**WHAT YOU NEED TO DO:** According to the text about the Camson digital camera, what price did the writer finally haggle the camera down to?

Last week I needed a new digital camera and saw a neat one -- something called an I Snap Camcorder AV-60, made by "Camson Japan" -- in the window of an electronics store on 5th Avenue. It was pretty hard to convince the burly men in the store -- I think they were Mexicans -- to part with the camera. It was the last of its kind, they said, and they weren't sure where its box and power supply were. They showed me lots of other cameras, but something about the Camson intrigued me. It had very tiny dimensions, recorded sound separately from video (good for podcasts and interviews) and had a flat base and swivel screen (both essential for tripod-free portraits). I haggled the Mexicans "down" to $120.
This camera has turned out to be mysterious, terrible, and great. I can't find a single reference to it, or its allegedly Japanese (but probably Chinese) maker, anywhere on the internet. Nobody on Flickr, for instance, uses a Camson. What's more, the pictures it takes are pretty awful: there's a blue cast on everything, the flash is pathetically inadequate, it's terrible in low light. As a result, I tend to take the kind of pictures I took in the early days of digital photography: full-on, broad daylight images of flat, graphic-designlike subjects. When I do take indoor shots, I'll often have a thumb in the region of the lens and have to boost the contrast (and therefore the grain) enormously in Photoshop, as in the shot above, taken at Jan's udon party on Sunday night.
The great part is that bad cameras sometimes take much more interesting images than good cameras. I suppose it's an extension of the lo-fi aesthetic -- why would someone choose 8-bit sounds, for instance, when they could have "sophisticated" digital synthtones capable of burbling across the sound spectrum in quad? Well, as the newly-released Germlin THRASHR album demonstrates (and Germlin is Joe Howe, also seen in the picture above, and of course responsible for the sound of the Joemus album), there's a ton of character in cheap and cheerful low resolution sounds.

**ENTRIES SHOWN:**
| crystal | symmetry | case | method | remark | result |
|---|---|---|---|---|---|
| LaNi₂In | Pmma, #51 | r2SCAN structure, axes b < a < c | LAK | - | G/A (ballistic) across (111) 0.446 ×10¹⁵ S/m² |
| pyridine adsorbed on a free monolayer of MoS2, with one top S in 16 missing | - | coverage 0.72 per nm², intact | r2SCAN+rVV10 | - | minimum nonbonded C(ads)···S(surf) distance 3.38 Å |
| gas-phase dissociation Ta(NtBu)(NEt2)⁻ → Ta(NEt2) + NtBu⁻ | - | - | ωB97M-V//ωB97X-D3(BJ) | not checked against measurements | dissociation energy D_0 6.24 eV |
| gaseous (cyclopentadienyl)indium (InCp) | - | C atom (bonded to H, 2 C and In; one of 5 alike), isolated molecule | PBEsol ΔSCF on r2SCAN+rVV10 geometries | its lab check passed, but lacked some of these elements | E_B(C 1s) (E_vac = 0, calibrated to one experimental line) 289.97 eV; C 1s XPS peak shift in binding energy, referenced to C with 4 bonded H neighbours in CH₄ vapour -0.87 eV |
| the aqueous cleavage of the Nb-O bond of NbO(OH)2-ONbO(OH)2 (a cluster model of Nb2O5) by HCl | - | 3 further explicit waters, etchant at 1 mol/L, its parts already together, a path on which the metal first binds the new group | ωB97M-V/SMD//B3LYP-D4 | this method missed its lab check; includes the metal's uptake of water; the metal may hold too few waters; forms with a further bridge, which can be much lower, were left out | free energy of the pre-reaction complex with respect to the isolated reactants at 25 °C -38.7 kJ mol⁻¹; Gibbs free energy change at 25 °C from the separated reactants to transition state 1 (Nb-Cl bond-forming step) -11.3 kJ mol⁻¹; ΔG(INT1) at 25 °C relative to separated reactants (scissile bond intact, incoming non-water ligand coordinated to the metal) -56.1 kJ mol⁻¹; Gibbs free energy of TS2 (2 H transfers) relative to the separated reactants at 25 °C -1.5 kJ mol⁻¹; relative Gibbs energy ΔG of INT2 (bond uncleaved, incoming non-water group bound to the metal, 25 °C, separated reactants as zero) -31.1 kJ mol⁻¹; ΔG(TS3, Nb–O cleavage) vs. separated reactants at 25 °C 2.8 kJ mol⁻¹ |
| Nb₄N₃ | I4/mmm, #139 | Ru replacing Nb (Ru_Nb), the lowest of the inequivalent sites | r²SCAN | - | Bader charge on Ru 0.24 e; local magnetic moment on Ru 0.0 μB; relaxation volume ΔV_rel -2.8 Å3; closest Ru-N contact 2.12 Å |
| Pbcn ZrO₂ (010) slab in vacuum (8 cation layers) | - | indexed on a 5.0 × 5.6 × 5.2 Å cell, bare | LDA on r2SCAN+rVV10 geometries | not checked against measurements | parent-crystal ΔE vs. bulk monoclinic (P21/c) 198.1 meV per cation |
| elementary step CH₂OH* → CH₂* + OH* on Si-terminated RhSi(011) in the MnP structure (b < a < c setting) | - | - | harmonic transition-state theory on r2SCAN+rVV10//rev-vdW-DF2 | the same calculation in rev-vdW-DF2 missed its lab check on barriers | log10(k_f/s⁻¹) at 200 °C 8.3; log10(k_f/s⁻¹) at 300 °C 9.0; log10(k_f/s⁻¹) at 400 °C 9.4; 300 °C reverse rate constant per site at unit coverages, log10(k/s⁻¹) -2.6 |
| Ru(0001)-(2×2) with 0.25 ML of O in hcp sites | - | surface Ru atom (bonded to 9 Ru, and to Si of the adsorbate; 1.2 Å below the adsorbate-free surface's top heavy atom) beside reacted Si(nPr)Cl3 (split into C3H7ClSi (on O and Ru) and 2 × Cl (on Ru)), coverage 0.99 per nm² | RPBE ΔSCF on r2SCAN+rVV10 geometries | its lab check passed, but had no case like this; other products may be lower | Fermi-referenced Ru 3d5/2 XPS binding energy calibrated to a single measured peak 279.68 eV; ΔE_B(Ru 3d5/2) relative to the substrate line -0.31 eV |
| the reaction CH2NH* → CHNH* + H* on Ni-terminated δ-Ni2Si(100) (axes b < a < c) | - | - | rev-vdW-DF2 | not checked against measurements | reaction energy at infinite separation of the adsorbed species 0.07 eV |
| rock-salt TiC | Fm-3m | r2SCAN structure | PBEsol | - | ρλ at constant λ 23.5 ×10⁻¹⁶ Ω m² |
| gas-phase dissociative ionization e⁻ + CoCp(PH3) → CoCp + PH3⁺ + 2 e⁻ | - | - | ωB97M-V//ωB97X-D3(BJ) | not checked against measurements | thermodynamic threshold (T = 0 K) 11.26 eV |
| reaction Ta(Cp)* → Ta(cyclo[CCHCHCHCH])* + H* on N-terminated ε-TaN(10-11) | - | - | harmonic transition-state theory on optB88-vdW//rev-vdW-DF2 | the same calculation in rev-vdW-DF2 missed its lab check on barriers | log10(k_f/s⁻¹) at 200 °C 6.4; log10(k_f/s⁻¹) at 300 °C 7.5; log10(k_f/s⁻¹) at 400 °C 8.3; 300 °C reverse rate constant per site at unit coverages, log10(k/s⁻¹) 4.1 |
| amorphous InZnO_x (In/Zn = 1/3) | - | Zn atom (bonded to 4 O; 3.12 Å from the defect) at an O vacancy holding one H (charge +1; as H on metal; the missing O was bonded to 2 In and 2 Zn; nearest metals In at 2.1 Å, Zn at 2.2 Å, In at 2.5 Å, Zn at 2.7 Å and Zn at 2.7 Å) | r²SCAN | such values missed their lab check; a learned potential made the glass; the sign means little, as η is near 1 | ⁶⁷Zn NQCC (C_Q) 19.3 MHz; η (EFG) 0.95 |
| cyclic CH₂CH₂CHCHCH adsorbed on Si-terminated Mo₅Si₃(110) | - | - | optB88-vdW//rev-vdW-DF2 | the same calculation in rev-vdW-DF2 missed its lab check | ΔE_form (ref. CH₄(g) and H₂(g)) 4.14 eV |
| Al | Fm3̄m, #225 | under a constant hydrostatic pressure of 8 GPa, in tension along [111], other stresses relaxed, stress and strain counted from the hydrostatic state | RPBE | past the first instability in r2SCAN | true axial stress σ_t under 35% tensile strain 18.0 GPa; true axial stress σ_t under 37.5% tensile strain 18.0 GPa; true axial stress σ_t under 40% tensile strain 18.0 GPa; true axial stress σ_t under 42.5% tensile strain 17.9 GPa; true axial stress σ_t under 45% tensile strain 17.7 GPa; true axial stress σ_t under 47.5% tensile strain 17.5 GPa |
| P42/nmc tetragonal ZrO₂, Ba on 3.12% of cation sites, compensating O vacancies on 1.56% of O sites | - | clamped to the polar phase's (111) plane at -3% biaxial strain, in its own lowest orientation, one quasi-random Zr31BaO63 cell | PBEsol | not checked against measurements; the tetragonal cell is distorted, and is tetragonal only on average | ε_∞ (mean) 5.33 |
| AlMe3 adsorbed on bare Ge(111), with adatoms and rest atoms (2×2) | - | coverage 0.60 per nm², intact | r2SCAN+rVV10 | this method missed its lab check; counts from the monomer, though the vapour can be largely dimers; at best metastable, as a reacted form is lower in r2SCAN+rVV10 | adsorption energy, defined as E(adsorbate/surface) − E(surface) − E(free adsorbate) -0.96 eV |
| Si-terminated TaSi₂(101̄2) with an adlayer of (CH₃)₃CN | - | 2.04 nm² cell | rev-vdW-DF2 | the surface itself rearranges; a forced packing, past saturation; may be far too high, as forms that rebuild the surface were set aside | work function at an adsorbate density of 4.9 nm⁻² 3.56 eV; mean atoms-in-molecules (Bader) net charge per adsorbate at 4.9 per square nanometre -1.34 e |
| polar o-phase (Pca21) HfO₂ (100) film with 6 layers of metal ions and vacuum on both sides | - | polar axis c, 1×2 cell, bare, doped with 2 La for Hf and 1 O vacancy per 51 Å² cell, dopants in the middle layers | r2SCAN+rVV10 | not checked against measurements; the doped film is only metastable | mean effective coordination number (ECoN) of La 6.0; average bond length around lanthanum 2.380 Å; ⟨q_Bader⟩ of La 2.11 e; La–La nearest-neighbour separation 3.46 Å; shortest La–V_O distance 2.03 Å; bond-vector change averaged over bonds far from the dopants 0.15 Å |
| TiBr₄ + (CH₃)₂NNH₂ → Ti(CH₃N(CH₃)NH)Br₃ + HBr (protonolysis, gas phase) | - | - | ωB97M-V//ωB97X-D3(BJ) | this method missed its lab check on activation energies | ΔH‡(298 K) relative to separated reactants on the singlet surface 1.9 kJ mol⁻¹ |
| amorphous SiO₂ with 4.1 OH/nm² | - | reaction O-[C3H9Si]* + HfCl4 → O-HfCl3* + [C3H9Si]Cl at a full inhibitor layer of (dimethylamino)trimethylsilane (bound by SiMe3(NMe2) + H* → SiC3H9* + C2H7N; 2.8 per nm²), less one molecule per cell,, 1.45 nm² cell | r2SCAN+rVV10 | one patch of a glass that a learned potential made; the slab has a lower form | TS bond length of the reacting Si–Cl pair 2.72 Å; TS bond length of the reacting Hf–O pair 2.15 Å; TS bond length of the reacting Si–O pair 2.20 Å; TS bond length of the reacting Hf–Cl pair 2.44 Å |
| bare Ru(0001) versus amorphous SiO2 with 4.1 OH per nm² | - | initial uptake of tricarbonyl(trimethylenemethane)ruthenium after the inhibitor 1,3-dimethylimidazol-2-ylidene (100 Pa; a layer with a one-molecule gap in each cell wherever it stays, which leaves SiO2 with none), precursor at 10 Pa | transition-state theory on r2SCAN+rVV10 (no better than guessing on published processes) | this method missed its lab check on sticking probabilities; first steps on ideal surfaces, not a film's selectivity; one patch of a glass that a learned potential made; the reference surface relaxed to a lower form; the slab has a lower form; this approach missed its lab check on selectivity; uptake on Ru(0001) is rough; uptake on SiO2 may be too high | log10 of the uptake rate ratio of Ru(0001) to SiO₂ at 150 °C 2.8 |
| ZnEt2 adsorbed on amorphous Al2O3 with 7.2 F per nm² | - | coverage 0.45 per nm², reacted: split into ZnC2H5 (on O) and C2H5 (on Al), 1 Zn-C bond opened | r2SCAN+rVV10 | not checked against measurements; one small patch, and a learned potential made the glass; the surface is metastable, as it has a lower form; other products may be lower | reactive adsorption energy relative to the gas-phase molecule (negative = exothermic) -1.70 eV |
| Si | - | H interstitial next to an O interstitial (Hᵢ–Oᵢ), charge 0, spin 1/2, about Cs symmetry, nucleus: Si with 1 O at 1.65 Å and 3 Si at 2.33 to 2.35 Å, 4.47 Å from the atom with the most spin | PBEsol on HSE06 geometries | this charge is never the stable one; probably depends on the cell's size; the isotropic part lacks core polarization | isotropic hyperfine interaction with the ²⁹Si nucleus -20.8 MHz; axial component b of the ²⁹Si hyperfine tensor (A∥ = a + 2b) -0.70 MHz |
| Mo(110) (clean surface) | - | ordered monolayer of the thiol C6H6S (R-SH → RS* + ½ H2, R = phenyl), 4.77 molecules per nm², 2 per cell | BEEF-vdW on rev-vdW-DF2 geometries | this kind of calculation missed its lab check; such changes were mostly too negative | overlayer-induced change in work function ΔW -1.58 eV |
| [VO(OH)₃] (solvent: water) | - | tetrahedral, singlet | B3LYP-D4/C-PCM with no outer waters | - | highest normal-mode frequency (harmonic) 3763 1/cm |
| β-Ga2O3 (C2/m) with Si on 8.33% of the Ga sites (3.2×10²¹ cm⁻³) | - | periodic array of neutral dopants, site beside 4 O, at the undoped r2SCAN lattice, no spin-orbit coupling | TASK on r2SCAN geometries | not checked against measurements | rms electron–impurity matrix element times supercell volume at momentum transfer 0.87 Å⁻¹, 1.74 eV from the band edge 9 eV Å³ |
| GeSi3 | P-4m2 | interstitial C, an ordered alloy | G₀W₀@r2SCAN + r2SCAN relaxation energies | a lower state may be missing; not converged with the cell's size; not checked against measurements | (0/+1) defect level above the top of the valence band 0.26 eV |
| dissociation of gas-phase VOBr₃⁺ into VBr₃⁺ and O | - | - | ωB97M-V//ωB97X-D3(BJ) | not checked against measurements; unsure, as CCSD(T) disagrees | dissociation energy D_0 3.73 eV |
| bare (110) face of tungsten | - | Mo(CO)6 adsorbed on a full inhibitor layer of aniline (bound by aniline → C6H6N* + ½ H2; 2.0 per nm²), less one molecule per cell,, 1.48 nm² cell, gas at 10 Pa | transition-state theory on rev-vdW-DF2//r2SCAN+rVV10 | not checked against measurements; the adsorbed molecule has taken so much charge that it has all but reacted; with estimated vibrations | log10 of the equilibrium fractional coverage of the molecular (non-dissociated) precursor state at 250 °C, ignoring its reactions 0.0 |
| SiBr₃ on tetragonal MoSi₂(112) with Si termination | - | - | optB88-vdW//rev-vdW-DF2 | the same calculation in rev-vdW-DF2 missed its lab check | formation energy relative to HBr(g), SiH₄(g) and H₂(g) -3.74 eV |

**EXERCISE OUTPUT:** $120.